By the end of the 1960s, artists had started using video as a creative medium. Recording images on magnetic tape proved to be more affordable, direct and much easier than cinema.
The arrival of new video equipment such as the 'port-a-pack' made it even more accessible which resulted in the accelerated development of video and multi-media art. Video art and installation defines itself as the spectator's experience of ‘Here and Now’, time directly interacting with space. Time and space become synonymous and define two aspects of the same reality.
Video installations by Kuhn and Frank Teys, Phil Niblock, Alina and Jeff Bliumis, and Petr Aksenov, are a subconscious attempt to synthesize their own material. Using video and computer graphics for its embodiment and transfer makes it more dramatic and gives us the opportunity to see it in the context of space.The main criteria for the selection of the material was relevance, quality and expressiveness.

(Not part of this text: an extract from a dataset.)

gold(III) phosphate (110) (space group No. 15), terminated by half a plane of Au, with 2 O beneath, from the bulk band edges
functional: DFT-HSE06
E_vac − E_VBM: 9.0 eV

In particular, the two authors who live in Belgium, Kuhn and Frank Teys, investigate the influence of images on mental state and behavior. As a rule, the themes of their videos are heavy and tragic. They are filled with political, historical and philosophical content. Frank Teys tries to answer the question of how modern man can keep his perception subjective and free from social stereotypes, as indeed, in the postmodern space in which we live, everything is determined by money and the influence of mass media. He doesn’t make cuts or edit his videos. The sequence of frames is repeated continuously, but the plot does not develop. It lacks a narrative, which is why this video series, like the musical element of his works, ‘erases’ the viewer’s sense of time.
Alina and Jeff Bliumis live and work in New York, though both of them come from former USSR. The duo’s personal experience is often reflected in their creativity and they address themes related to migration and social development.